◆ Directions: According to the article on Agafia and her mother, what accounts for Agafia being so smart and wise for her young age? Answer in one to three sentences.

◆ Text under study:
One such song Agafia is currently working on recording;  it’s called “Handprint,” and it leaves an impact, especially if the listener has ever experienced any kind of abusive relationship.

Maybe there’s a heaven but I’m still in hell.

My daddy don’t know you and that’s just as well.

You reap what you sow though, that much is true;

What goes around comes around, but not just to you…

But don’t be deceived by the hint of tragedy in this mom-and-daughter duo’s story-songs: Neither is a pushover. Both are tough, strong, and, frankly, bad-ass. Smith raised her kids to be strong, independent, and confident; Agafia “came out that way” the day she was born, her mom said, laughing. One of Agafia’s hobbies that many don’t know about is karate and traditional martial arts; she’s trained in that arena regularly since age 6, and she has taught classes in karate for kids and teens. 

Agafia is not just an “old soul”; she’s extremely smart and wise for her young age. Part of that comes from having lived through major challenges with a mom who communicated with her openly and never tried to hide the truth from her. Part of it comes from being one who seeks knowledge constantly and enjoys learning; eager to begin working on her college degree at Arkansas Tech University in Russellville, Agafia began taking college courses while she was still in high school in nearby Dover.

By way of explanation, Agafia says: “I feel old sometimes, like I’m running out of time. I’ve always felt like that, ever since I was a kid. I’m learning how to deal with that. And learning how to relax more.”

The early stages of learning to relax in adulthood included going to see more non-mainstream live music. And, as fate would have it, her first festival experience at 2013’s Yonder Mountain String Bands Harvest Festival at Mulberry Mountain instigated a new dream and a new drive in Agafia, who at the time was within shouting distance of finishing her business degree.

◆ Data under study:

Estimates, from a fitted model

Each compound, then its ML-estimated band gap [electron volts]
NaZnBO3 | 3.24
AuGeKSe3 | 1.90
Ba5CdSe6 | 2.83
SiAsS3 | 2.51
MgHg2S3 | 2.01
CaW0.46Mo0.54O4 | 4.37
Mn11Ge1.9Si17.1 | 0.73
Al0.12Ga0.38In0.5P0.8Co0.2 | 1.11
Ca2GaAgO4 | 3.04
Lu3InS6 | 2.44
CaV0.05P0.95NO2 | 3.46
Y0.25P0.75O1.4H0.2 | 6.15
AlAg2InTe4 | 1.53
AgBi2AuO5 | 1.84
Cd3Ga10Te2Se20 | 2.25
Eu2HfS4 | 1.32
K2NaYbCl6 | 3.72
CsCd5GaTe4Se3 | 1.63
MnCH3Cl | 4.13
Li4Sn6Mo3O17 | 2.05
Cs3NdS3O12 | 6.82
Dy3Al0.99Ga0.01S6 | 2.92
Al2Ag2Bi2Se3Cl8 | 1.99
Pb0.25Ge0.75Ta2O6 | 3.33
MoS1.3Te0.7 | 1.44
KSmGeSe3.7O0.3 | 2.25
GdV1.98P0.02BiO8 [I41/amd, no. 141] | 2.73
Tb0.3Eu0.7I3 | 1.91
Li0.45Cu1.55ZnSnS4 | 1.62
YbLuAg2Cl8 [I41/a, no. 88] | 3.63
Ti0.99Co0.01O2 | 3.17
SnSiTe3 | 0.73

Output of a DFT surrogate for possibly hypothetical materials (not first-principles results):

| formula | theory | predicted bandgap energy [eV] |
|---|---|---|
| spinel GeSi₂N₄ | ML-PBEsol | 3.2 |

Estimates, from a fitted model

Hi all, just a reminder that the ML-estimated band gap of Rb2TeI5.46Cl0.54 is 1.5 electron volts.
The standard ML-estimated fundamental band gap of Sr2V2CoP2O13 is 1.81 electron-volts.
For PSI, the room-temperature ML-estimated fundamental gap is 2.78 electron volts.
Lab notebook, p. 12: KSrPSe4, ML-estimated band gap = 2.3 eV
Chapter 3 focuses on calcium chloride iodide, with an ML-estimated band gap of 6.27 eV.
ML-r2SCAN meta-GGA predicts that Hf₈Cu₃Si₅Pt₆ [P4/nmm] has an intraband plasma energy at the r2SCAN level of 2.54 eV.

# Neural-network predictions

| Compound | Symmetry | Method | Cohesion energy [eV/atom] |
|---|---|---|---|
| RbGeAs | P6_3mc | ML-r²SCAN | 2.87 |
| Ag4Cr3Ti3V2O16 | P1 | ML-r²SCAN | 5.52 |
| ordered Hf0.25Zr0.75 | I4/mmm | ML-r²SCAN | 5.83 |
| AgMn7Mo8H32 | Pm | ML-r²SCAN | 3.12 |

...

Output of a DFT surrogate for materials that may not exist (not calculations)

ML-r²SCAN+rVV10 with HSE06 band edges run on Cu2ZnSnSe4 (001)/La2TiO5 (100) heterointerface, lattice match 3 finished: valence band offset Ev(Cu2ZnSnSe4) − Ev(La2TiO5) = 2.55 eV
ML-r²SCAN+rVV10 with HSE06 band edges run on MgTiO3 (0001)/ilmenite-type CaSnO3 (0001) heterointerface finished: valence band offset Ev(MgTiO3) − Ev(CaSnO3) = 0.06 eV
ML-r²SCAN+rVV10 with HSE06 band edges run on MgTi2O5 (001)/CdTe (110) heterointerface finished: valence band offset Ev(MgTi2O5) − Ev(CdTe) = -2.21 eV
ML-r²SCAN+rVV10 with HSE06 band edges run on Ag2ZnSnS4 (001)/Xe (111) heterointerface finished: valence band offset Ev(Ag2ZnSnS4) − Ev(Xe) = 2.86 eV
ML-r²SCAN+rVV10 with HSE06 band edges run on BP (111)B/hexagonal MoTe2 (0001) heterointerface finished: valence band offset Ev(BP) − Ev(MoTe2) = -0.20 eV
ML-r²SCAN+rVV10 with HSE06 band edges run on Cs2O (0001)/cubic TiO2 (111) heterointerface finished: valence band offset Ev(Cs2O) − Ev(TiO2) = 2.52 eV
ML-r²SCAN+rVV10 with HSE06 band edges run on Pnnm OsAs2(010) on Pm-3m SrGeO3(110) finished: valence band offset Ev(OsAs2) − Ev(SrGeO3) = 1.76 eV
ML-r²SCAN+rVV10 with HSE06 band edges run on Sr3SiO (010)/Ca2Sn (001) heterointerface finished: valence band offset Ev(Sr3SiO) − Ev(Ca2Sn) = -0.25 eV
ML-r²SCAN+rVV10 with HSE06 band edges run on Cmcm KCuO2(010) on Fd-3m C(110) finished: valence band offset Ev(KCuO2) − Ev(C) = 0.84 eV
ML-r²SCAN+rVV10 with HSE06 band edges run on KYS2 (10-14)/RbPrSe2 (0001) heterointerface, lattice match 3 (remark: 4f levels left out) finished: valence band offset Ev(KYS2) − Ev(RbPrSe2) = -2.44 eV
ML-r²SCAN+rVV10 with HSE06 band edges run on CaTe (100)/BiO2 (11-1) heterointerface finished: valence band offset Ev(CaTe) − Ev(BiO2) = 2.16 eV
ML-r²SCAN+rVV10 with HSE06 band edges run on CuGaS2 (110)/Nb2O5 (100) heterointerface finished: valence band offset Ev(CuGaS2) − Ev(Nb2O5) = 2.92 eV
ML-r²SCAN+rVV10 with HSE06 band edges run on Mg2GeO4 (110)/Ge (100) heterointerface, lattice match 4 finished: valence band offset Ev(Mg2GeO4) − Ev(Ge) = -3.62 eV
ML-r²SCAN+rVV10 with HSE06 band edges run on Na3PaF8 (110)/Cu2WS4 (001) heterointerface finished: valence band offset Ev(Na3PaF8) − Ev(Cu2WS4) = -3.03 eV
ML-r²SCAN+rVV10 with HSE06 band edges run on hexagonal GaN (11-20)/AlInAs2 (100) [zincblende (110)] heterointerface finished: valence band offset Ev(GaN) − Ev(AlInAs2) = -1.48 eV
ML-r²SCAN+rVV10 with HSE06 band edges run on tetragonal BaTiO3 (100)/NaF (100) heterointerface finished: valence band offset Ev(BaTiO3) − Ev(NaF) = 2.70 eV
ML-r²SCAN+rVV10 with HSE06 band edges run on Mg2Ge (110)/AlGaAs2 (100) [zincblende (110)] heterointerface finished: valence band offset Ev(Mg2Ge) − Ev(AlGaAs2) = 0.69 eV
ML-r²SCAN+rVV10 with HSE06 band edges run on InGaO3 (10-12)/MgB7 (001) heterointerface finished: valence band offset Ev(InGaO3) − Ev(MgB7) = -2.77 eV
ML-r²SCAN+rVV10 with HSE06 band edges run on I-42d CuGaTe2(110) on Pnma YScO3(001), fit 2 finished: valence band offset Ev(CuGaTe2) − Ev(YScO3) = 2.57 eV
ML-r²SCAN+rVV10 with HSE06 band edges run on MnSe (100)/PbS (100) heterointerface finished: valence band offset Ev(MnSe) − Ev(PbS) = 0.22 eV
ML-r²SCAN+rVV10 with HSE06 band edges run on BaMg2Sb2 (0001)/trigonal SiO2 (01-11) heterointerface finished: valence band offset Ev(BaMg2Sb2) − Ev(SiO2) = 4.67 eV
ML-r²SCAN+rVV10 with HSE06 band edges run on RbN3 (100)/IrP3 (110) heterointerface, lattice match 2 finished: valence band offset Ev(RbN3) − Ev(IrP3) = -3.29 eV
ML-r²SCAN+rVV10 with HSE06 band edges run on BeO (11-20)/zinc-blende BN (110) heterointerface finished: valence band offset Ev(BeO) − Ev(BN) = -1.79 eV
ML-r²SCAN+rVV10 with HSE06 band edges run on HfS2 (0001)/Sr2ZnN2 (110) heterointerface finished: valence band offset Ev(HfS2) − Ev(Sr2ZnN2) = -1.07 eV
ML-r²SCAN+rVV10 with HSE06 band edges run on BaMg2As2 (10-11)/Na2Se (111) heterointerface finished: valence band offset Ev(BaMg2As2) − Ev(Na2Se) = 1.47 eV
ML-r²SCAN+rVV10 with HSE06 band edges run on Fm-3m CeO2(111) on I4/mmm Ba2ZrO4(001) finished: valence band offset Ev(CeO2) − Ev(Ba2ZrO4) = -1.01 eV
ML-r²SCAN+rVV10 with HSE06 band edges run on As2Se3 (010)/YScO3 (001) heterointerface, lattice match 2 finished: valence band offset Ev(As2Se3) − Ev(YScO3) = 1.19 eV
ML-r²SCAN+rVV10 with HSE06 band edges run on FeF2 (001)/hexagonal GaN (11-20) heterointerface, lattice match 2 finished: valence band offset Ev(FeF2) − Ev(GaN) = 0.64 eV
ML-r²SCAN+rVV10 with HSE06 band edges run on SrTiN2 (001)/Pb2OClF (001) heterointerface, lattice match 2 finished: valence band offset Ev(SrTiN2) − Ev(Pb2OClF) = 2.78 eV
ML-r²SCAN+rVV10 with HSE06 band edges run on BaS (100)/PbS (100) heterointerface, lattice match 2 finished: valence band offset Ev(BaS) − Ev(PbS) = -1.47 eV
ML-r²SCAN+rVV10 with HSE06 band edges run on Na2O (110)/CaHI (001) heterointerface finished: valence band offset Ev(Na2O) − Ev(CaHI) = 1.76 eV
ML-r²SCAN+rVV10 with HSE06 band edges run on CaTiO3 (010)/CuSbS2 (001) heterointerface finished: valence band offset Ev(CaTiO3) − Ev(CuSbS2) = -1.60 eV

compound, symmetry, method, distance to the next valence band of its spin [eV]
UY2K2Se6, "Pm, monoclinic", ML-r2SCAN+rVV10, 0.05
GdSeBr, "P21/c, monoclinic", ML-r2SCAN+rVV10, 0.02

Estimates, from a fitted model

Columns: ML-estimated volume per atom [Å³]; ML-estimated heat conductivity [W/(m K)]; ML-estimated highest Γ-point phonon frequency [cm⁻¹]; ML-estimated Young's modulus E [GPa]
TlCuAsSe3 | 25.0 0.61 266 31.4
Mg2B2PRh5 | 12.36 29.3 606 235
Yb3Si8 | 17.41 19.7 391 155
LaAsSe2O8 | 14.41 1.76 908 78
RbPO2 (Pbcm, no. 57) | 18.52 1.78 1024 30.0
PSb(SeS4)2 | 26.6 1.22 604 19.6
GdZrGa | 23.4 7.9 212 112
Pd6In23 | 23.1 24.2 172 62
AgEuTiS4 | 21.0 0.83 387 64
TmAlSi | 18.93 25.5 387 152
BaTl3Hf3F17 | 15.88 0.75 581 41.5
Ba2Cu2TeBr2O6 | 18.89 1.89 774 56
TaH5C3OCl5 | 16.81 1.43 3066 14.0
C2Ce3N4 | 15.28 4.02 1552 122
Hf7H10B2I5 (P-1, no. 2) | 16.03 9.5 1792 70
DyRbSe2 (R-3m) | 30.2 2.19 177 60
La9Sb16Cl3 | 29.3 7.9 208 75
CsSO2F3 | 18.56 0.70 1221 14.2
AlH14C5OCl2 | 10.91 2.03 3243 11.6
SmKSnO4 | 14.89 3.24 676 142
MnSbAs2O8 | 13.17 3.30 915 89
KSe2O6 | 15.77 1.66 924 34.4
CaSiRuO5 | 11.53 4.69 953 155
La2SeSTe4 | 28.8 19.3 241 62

◆ Exercise output: Part of it comes from having lived through major challenges with a mom who communicated with her openly and never tried to hide the truth from her. Part of it comes from her constantly seeking knowledge and enjoying learning; eager to begin working on her college degree, she started taking college courses while still in high school.